Her content is as varied as it is engaging - ranging from Torah thoughts to personal reflections on Jewish identity to tough love, often wrapped in humor and always delivered with conviction. She’s unapologetically herself and pro-Israel - a combination that attracts and repels in equal measure. 

“I’m the perfect poster child in the Black and trans communities,” she says. “Until they learn that I’m a Jew - and it quickly moves from love bombing to loathing.” The more hate she receives, the more focused she becomes. “I choose people who live authentically,” she says. “I’m not interested in anything else.”

October 7 changed her game

That friction only deepened after October 7. She was in Los Angeles, out to dinner with a fellow South African dancer, when the alerts started. Something inside her shifted. “That was the day the old me died,” she says. “I stopped being soft. The only empathy I have now is for our people. Everyone else comes after.”

Since that day, Bellucci has doubled down - online and off. She’s been pulled into private conversations with CEOs, Jewish federations, and disconnected youth. She’s speaking in spaces that matter. “I believe the best way to get things across is always in smaller rooms. It’s the silent work behind closed doors that is most impactful.”

Her activism isn’t reactive. It’s lived and it’s personal. “I’m not Noa Tishby or Lizzy Savetsky,” she states. “I know the branding is different but our tribe is very diverse…this is my lane and it’s one they can’t walk in.” Her style is unfiltered and at times uncomfortable but as she challenges - that’s the very point.

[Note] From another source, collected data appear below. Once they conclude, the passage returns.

DFT results

We ran r2SCAN ΔSCF on r2SCAN+rVV10 geometries on a Cl atom (bonded to Mo; one of 2 alike) of intact adsorbed MoOCl4 on clean (0001)-oriented α-Al2O3 surface (adsorbate coverage of 0.73 per nm²) (remark: its lab check passed, but had no case like this; partly dissociated, with a bond stretched by over 18%; a bond of the surface opens; less sure, as electrons probably drifted into a level that the hole pulls down; a charge-transfer final state, so the main line may lie higher) and found that its E_B(Cl 2p3/2) (adsorbate-free surface E_vac = 0, calibrated to one experimental line) is 204.17 eV.
When a Cl atom (bonded to W, and to Si of the surface; one of 2 alike) of intact adsorbed WOCl4 on bare NiSi(010), in the setting Pnma, whose b is the shortest axis (coverage 0.89 per nm²) is calculated with RPBE ΔSCF on r2SCAN+rVV10 geometries (remark: its lab check passed, but had no case like this; the thin slab distorts; the surface is metastable, as it has a lower form; at best metastable, as a reacted form is lower), the Cl 2p3/2 binding energy (referenced to the Fermi level, calibrated to one measured line) is 199.16 eV.
When a Cl atom (in Cl2Hf; bonded to Hf; one of 2 alike) of the adsorbed product of the step O-H* + O-HfCl3* → (O)2HfCl2* + HCl (earlier: HfCl4 binds at O-H and loses Cl as HCl) on α-cristobalite SiO2(101) with 4.9 single silanols per nm² (coverage 0.61 per nm²) is calculated with PBEsol ΔSCF on r2SCAN+rVV10 geometries (remark: its lab check passed, but had no case like this; the product may have lower forms), the E_B(Cl 2p3/2) (adsorbate-free surface E_vac = 0, calibrated to one experimental line) is 205.15 eV.
When a Cl atom (in Cl4MoO; bonded to Mo; one of 3 alike) of reacted MoOCl4 (split into Cl3MoO (on O) and Cl (on Hf)) on amorphous HfO2 with a surface OH density of 6.7 nm⁻² (adsorbate coverage of 0.84 per nm²) is calculated with HSE06 ΔSCF on r2SCAN+rVV10 geometries (remark: its lab check passed, but had no case like this; one small patch, and a learned potential made the glass; other products may be lower; less sure, as electrons probably drifted into a level that the hole pulls down), the E_B(Cl 2p3/2) (adsorbate-free surface E_vac = 0, calibrated to one experimental line) is 203.09 eV.
We ran RPBE ΔSCF on r2SCAN+rVV10 geometries on a Cl atom (in CH3AlCl; bonded to Al, and to Ru of the surface) of reacted AlMeCl2 (split into CH3AlCl (on Ru) and Cl (on Al and Ru)) on pristine RuAl(110) (adsorbate coverage of 1.00 per nm²) (remark: its lab check passed, but had no case like this; other products may be lower) and found that its Cl 2p3/2 binding energy (referenced to the Fermi level, calibrated to one measured line) is 198.71 eV.
When a Cl atom (in BCl2; bonded to B, and to Ir of the surface) of the adsorbed product of the step BCl3 → BCl2* + Cl* on clean Ir(111) surface (adsorbate coverage of 0.98 per nm²) is calculated with r2SCAN ΔSCF on r2SCAN+rVV10 geometries (remark: its lab check passed, but had no case like this; the product may have lower forms), the Cl 2p3/2 binding energy (referenced to the Fermi level, calibrated to one measured line) is 198.60 eV.
We ran PBEsol ΔSCF on r2SCAN+rVV10 geometries on a Cl atom (in ClHSi; bonded to Si; accepting an H bond from O) of the adsorbed product of the step O-H* + O-SiHCl2* → (O)2SiHCl* + HCl (earlier: SiHCl3 binds at O-H and loses Cl as HCl) on amorphous InGaZnO4 with 6.9 OH per nm² (coverage 0.86 per nm²) (remark: its lab check passed, but had no case like this; one small patch, and a learned potential made the glass; the surface is metastable, as it has a lower form; the product may have lower forms) and found that its E_B(Cl 2p3/2) (adsorbate-free surface E_vac = 0, calibrated to one experimental line) is 204.43 eV.
When a Cl atom (in ClMoO2; bonded to Mo, and to Ti of the surface) of the adsorbed product of the step MoO2Cl2 → MoO2Cl* + Cl* on pristine TiN(100) (adsorbate coverage of 0.86 per nm²) is calculated with r2SCAN ΔSCF on r2SCAN+rVV10 geometries (remark: its lab check passed, but had no case like this; the product may have lower forms), the Cl 2p3/2 binding energy (referenced to the Fermi level, calibrated to one measured line) is 199.52 eV.
When a Cl atom (bonded to 3 W of the surface; one of 2 alike) of reacted SiH2Cl2 (split into SiH2 (on W) and 2 × Cl (on W)) on clean W(110) surface (adsorbate coverage of 0.88 per nm²) is calculated with PBEsol ΔSCF on r2SCAN+rVV10 geometries (remark: its lab check passed, but had no case like this; other products may be lower), the Cl 2p3/2 binding energy (referenced to the Fermi level, calibrated to one measured line) is 199.74 eV.
When a Cl atom (bonded to Si and Co of the surface) of adsorbed atomic Cl on (111)-oriented CoSi2 with a bare surface ending in the atomic planes Si, Co, Si (adsorbate coverage of 0.91 per nm²) is calculated with r2SCAN ΔSCF on r2SCAN+rVV10 geometries (remark: its lab check passed, but had no case like this), the Cl 2p3/2 binding energy (referenced to the Fermi level, calibrated to one measured line) is 198.77 eV.
We ran PBEsol ΔSCF on r2SCAN+rVV10 geometries on a Cl atom (bonded to Ti) of intact adsorbed TiCl4 on Ru(0001) slab with an ordered (2×2) overlayer of O adatoms in threefold hcp positions (¼ monolayer) (adsorbate coverage of 0.99 per nm²) (remark: its lab check passed, but had no case like this; partly dissociated, with a bond stretched by over 18%; at best metastable, as a reacted form is lower; a bond of the surface opens) and found that its Cl 2p3/2 binding energy (referenced to the Fermi level, calibrated to one measured line) is 197.86 eV.
When a Cl atom (bonded to Si of the surface) of reacted SOCl2 (split into ClOS (on Si) and Cl (on Si)) on 2×1-reconstructed Si(100) slab with both atoms of every dimer singly H-terminated (adsorbate coverage of 0.85 per nm²) is calculated with r2SCAN ΔSCF on r2SCAN+rVV10 geometries (remark: its lab check passed, but had no case like this; other products may be lower), the E_B(Cl 2p3/2) (adsorbate-free surface E_vac = 0, calibrated to one experimental line) is 203.99 eV.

Best-Kept Hasbara Secret? Not for Long

Today, she juggles modeling with public speaking as she rapidly becomes a sought-after Zionist voice. Her next big move? Aliyah. She’s already started the paperwork and has long dreamed of living in Israel. The passion is deeply rooted - “It was always the plan,” she says.

Bellucci is also working on a documentary titled Finding Home - a personal, visual journey that unpacks her identity and advocacy in even greater depth. A teaser is already online, hinting at a story too layered for any one interview to contain.

No other Israeli outlet has profiled Bellucci. That changes here. She is building something powerful: a movement, a mirror, a megaphone. Breaking every mold and defending every truth - one post and one room at a time. “If you choose to live in truth - nice to meet you,” she says. “If not? I’m out.”

Israel’s fiercest defenders don’t always wear uniforms. Some wear heels, quote Torah, and fight fire with truth. Bellamy Bellucci might just be the state’s most powerful secret weapon-in-waiting and she is locked in, loaded, and ready to lead.